Besides mothers accounts of how they lost their babies to adoption, there is also evidence in peer-reviewed academic research and studies done on adoption.

  • In a PhD dissertation study by social worker Michael DeSimone (1994), 46.1% of mothers surveyed stated that the surrender of their child was “not at all” their decision, and 17.5% stated it was “a little.”  Only 23.7% stated that it was “considerably” or “completely” what they had wanted (p. 79), leaving a coercion rate of 76.3%.
  • Susan Wells (1993) found that most mothers of the 262 respondents to her survey indicated they had no choice about the surrender.  86% surveyed stated there was coercion from adoption professionals and their parents.
  • Ninety-eight percent (98%) of respondents to Trackers International survey said they did not want to surrender their babies.
  • Sixty nine percent (69%) of respondents to a survey by Deykin et al.  cited coercion from physicians, social workers, family, or financial coercion as being principle reason they surrendered.  Only 14% stated personal factors such as age, education, shame. (17% stated other factors).
  • In an online survey conducted by OriginsUSA, 84% of mothers were forced to surrender, feelingt they had “no way out of their situation” other than to surrender their babies (Wright, 2007, p .31).  Only 12% of the mothers surveyed were informed of any options other than surrender by the staff or caseworker.
  • Historical Rickie Solinger states:  “Almost everyone believes that on some level, [mothers] made a choice to give their babies away.

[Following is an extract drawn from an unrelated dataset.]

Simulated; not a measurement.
{"formula": "Ga4TiO8", "space_group": "C2/m", "property": "point defect", "of": {"defect": "Ga on Ti's site"}, "method": {"name": "r²SCAN supercell at one k-point, searched from several starting structures in PBEsol, corrected for its size, and set against HSE06's band edges", "program": "VASP 6.6.1, with our DFT code for the band edges and the permittivity, and pydefect 0.10.1 for the correction", "known_error": "This sort of defect wasn't checked systematically, but donors' levels deeper than 0.1 eV were 0.4 eV from measured ones on average, and anion vacancies' 0.6 eV, and localised holes were up to 0.8 eV too deep; formation energies were 0.5 eV off for Schottky and Frenkel pairs, nearly all in halides, and a like calculation of neutral oxygen vacancies was 0.8 eV off."}, "notes": ["Charges from +1 to −1 were calculated, in a supercell of 65 atoms whose images lie 9.5 Å apart. There, at one mean-value k-point, away from Γ, VASP relaxed nine defect structures with PBEsol, and then, with r²SCAN, the best at each charge that the defect held. A relaxation stops, often at its first step in the second functional, once it is predicted to gain under 4 meV more in the first or 8 meV in the second, and that gain is counted. One that runs out of steps may have up to 50 meV left. The size correction (after Kumagai and Oba) uses a static permittivity of 10 to 79 by axis.", "This Ga has no valence electron left to give once the defect's charge is −1, so at +1 the further holes are on the host's atoms. Only the nearest neighbours are listed, so longer bonds may be left out. In such a compound of Ti, HSE06's gap may be too wide as well as too narrow, and the levels' depths err with it. The edges' error also passes into the formation energies of charged states, and of those with a shallow or localised carrier.", "The remaining notes are on the crystal's structure and ground state.", "The gap in r²SCAN is typically 20 to 30% too narrow, by our tests."], "caution": "Some of these results are doubtful; see the notes after them.", "values": {"host_band_gap_eV": 4.26, "stable_charges": [1, 0, -1], "transition_levels": [{"charges": "+1/0", "above_valence_band_eV": null, "below_conduction_band_eV": null}, {"charges": "0/-1", "above_valence_band_eV": 1.22, "below_conduction_band_eV": 3.04, "kind": "hole localised at the defect"}], "formation_energy_with_fermi_level_at_valence_band_top_eV": {"+1": 1.39, "0": 1.64, "-1": 2.86}, "formation_energy_with_fermi_level_in_mid_gap_eV": 0.73, "growth_for_these_energies": {"favours_the_defect": "most", "chemical_potentials_from_elements_at_0_K_eV": {"Ga": -3.57, "Ti": -7.78}, "in_equilibrium_with": ["O₂ gas at 1000 K and 1 bar", "solid Ga₂O₃ from the Materials Project", "solid TiO₂ from the Materials Project"]}, "opposite_growth": {"chemical_potentials_from_elements_at_0_K_eV": {"Ga": -0.18, "Ti": -3.26}, "in_equilibrium_with": ["solid Ga₂O₃ from the Materials Project", "solid TiO₂ from the Materials Project", "solid GaO from our own calculations"], "adds_to_formation_energy_eV": 1.13}, "unpaired_electrons": {"+1": 0, "0": 1, "-1": 0}, "capture_of_a_carrier": {"charge_before": 0, "captures": "electron", "zero_phonon_line_eV": 3.04, "relaxation_energy_eV": 1.15, "mean_phonon_energy_meV": 54, "huang_rhys_factor": 21.2, "classical_barrier_to_nonradiative_capture_eV": 0.77, "emission_peak_if_radiative_eV": 1.89, "emission_width_at_300_K_eV": 0.67}}, "structure": {"cell": {"a": 12.234, "b": 3.023, "c": 9.495, "beta": 124.29}, "sites": [["Ga", "4i", 0.2402, 0, 0.6362], ["Ga", "4i", 0.4642, 0, 0.2877], ["Ti", "2a", 0, 0, 0], ["O", "4i", 0.1076, 0, 0.6891], ["O", "4i", 0.1657, 0, 0.2202], ["O", "4i", 0.3547, 0, 0.5406], ["O", "4i", 0.4428, 0, 0.0794]], "relaxed_in": "r²SCAN", "starting_structure": "a calculated one from the Materials Project"}, "ground_state": {"method": "r²SCAN", "program": "our DFT code", "energy_above_hull_meV_per_atom": 5, "magnetic_order": "none"}, "notes_on_the_results": {"notes": ["Aligned by the mean electrostatic potential, HSE06's valence-band top lies 0.79 eV below r²SCAN's, and its conduction-band bottom 0.51 eV above r²SCAN's, whose gap is 2.97 eV with the supercell's settings. Unless it is said below, a deep level stays put while those edges move, so its depth changes by that edge's shift.", "The level (+1/0) isn't settled, since if the localised hole comes out too deep, it comes out too near the valence band. The crossing (+1/−1) doesn't depend on that, and lies 0.74 eV above the valence-band top. At the level (0/−1) the hole is localised on a single O (one with 3 Ga neighbours). Its energy is taken from the orbital that it empties, in the distorted cell with that orbital filled, since r²SCAN would spread it out, and moves with the valence-band top from r²SCAN to HSE06.", "At a charge of −1, it has 6 O at 1.91 to 2.03 Å, where Ti had 6 O at 1.92 to 1.98 Å. At a charge of +1, it has 6 O at 1.82 to 2.10 Å, where Ti had 6 O at 1.92 to 1.98 Å, and lies 0.3 Å off the site, and one O atom has moved 0.8 Å off its site, and two O have formed a bond of 1.54 Å. At a charge of 0 the defect has the localised hole. 80% of its orbital is on one O. The O's 3 bonds to Ga, of 1.91 Å, lengthen by 0.12 Å.", "These energies put the crystal 5 meV per atom above its competing phases of other formulas, which is within the functional's error, so it is taken as level with them, which narrows the chemical potentials' range or fixes them.", "At a charge of 0 the defect can capture an electron from the conduction-band bottom, which frees 3.04 eV. The atoms then move, by 2.0 amu^½ Å in mass-weighted distance, and give 1.15 eV to phonons, so the emission peaks at 1.89 eV. Of that relaxation, 0.43 eV is the correction for the cell's size, mostly for the ions' polarisation beyond it. The motion and its forces are only those within the cell. By the forces that set off that motion, the phonons' mean energy is 54 meV, and so the Huang–Rhys factor is 21. That makes the band 0.59 eV wide at half its height in the cold, and 0.67 eV at 300 K. The two states' parabolas cross 0.77 eV up, which is the classical barrier to capture without light. Any error in HSE06's gap passes into these energies. Stiff modes rule the phonons' mean energy, so the Huang–Rhys factor is a lower bound. The electron is taken from its band's edge, though by this method it first traps itself in this crystal, by 0.54 eV, which would lower the zero-phonon line by as much. In our tests in GaN, this method's emission peaks were 0.15 to 0.9 eV too low.", "By this method a hole also traps itself in the perfect crystal, by 0.85 eV, so no more than the rest of its depth binds it to the defect.", "These numbers aren't settled, and are only for information. Counted from the valence-band top, the runs put the level (+1/0) at 0.25 eV.", "O₂ is taken as no richer than at 1000 K and 1 bar, and all else is at 0 K. With the Fermi level less than 1.40 eV below the conduction-band bottom its energy is below zero, so it would form until it had pushed the Fermi level back."]}, "run_times": {"this_property": ["Our DFT code, r²SCAN single point (13 atoms, 81 k-points): 9 s on 4 vCPUs (AMD EPYC).", "Our DFT code, HSE06 single point with band energies (13 atoms, 81 k-points, bands at 1 k-point): 51 s on 16 vCPUs (AMD EPYC).", "Our DFT code, r²SCAN single point with band energies (13 atoms, 135 k-points, bands at 4 k-points): 10 s on 4 vCPUs (AMD EPYC).", "Our DFT code, r²SCAN DFPT Γ-point phonons, permittivity and Born charges with their ground state (13 atoms, 81 k-points, further k-points of its own for the field's response): 31 s on 16 vCPUs (AMD EPYC).", "Our DFT code, r²SCAN DFPT Γ-point phonons with their ground state (13 atoms, 240 k-points): 30 s on 16 vCPUs (AMD EPYC).", "pydefect, finite-size charge corrections, 16 runs: 3 to 4 s each on 4 vCPUs (AMD EPYC), summing to 50 s.", "Its runs, timed or not, include those on the perfect crystal, and any on an element, but not those behind its hull of competing phases."]}}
"r²SCAN": 0.026, "PBEsol": 0.025, "PBEsol on the mesh": 0.027}, "spin_in_its_sphere_in_HSE06": {"s": 0.002, "p": 0.016}, "isotropic_a_MHz": {"HSE06": 3.7, "DD-PBE0": 3.63, "r²SCAN": 4.47, "PBEsol": 3.7, "PBEsol on the mesh": 1.51}, "core's_part_of_a_in_HSE06_MHz": -1.15, "axial_b_MHz": {"HSE06": 1.29, "DD-PBE0": 1.3, "r²SCAN": 1.41, "PBEsol": 1.23, "PBEsol on the mesh": 1.38}, "principal_values_in_HSE06_MHz": [6.27, 2.43, 2.4], "axis_of_b_in_HSE06": "1.00 -0.03 -0.04", "quadrupole_coupling_eQVzz/h_MHz": {"HSE06": 0.61, "DD-PBE0": 0.61, "r²SCAN": 0.62, "PBEsol": 0.58, "PBEsol on the mesh": 0.55}, "η_in_HSE06": 0.58}, {"nucleus": "¹⁴N", "count": 3, "place_Å": "0.00 1.85 -2.59", "from_the_nearest_atom_with_the_most_spin_Å": 3.3, "neighbours": "4 Ga at 1.88 to 2.00 Å", "spin_on_each_atom": {"HSE06": 0.021, "DD-PBE0": 0.021, "r²SCAN": 0.022, "PBEsol": 0.021, "PBEsol on the mesh": 0.022}, "spin_in_its_sphere_in_HSE06": {"s": 0.001, "p": 0.014}, "isotropic_a_MHz": {"HSE06": 3.11, "DD-PBE0": 3.06, "r²SCAN": 3.72, "PBEsol": 3.22, "PBEsol on the mesh": 1.43}, "core's_part_of_a_in_HSE06_MHz": -0.99, "axial_b_MHz": {"HSE06": 1.11, "DD-PBE0": 1.12, "r²SCAN": 1.23, "PBEsol": 1.05, "PBEsol on the mesh": 1.15}, "principal_values_in_HSE06_MHz": [5.33, 2.0, 1.99], "axis_of_b_in_HSE06": "0.00 -0.60 0.80", "quadrupole_coupling_eQVzz/h_MHz": {"HSE06": 0.64, "DD-PBE0": 0.63, "r²SCAN": 0.65, "PBEsol": 0.6, "PBEsol on the mesh": 0.56}, "η_in_HSE06": 0.67}], "agreement_between_methods": {"about": "Each is against HSE06. The overlap is 1 − Σ|s − s′|/Σ(|s| + |s′|) over all atoms, and is 1 where their spins are the same. The counts and the mean are over the shells above that have a principal value of 5 MHz or more in HSE06, and the mean is of the changes' sizes.", "DD-PBE0": {"overlap_of_the_atoms'_spins": 0.99, "shells_with_the_same_sign_of_a": "8 of 8", "same_strongest_shell": true, "mean_change_in_the_largest_principal_value_percent": 4}, "r²SCAN": {"overlap_of_the_atoms'_spins": 0.96, "shells_with_the_same_sign_of_a": "8 of 8", "same_strongest_shell": true, "mean_change_in_the_largest_principal_value_percent": 12}, "PBEsol": {"overlap_of_the_atoms'_spins": 0.94, "shells_with_the_same_sign_of_a": "7 of 8", "same_strongest_shell": true, "mean_change_in_the_largest_principal_value_percent": 19}}, "host_crystal": {"space_group": "P6_3mc", "primitive_cell_Å": ["3.1839 0.0000 0.0000", "-1.5920 2.7574 0.0000", "0.0000 0.0000 5.1846"], "supercell_matrix": [[3, -1, 1], [-2, -3, 2], [1, -2, -2]], "nearest_image_Å": 12.6}, "run_times": ["a rough start in PBEsol or PBEsol+U, an HSE06 relaxation, and the couplings in HSE06 and then in the three other methods, and in PBEsol on a mesh, in VASP (155 atoms): 7,353 s on 32 vCPUs (AMD EPYC)."]}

Here, I argue that adoption is rarely about mothers’ choices; it is, instead, about the abject choicelessness of some resourceless women.” (Solinger, 2001, pp. 55?56)
  • 69% of respondants (Weinreb, 1991) felt that their “choice” was strongly to extremely “influenced” by others.  43% reported emotional coercion, that their “choice” was forced by the fear of losing the love of someone important in their lives.
  • On financial coercion, a human rights abuse: “Most infants placed for adoption come from poor families.  Check with any of the adoption agencies and their adoption lawyers to verify that the number one reason for relinquishment today is the inability to afford to raise the child. This is a sad commentary on the richest and most powerful country in the world” (Reuben Pannor as quoted by Susan Love, 1998).
  • Dr. J. T. Condon states:  “most relinquishing mothers feel that relinquishment is their only option in the face of financial hardship; pressure from family or professional persons, the stigma associated with single motherhood or illegitimacy; and a general lack of support.  Their perception of ‘informed consent’ is that it is a charade designed to obfuscate society’s guilt at ‘forcing’ them to relinquish.”  (Condon, 1986, p. 117)
  • “ … interviews revealed a more complex situation characterized by lack of choice, lack of alternatives, and coercion suggesting that in reality relinquishment did not necessarily reflect personal choice.” (Logan, p. 615)
  • “ … lack of support from their families and from the agency involved in the adoption was reported by the majority …   counselling was striking by its absence and there were disturbing stories about the manner in which the actual parting had been conducted and the attitude of some of the agency staff involved. … for the majority, the decision to adopt was made by their mothers who were perceived as being harsh, unyielding and controlling.”  (Logan, p. 618)
  • Eighty-nine percent of mothers who had subsequent children, and 67% of mothers who did not, reported being coerced (Carr, p. 343).

References:

Carr, M. J. (2000). Birthmothers and subsequent children: The role of personality traits and attachment history. Journal of Social Distress and the Homeless, 9, 339-348.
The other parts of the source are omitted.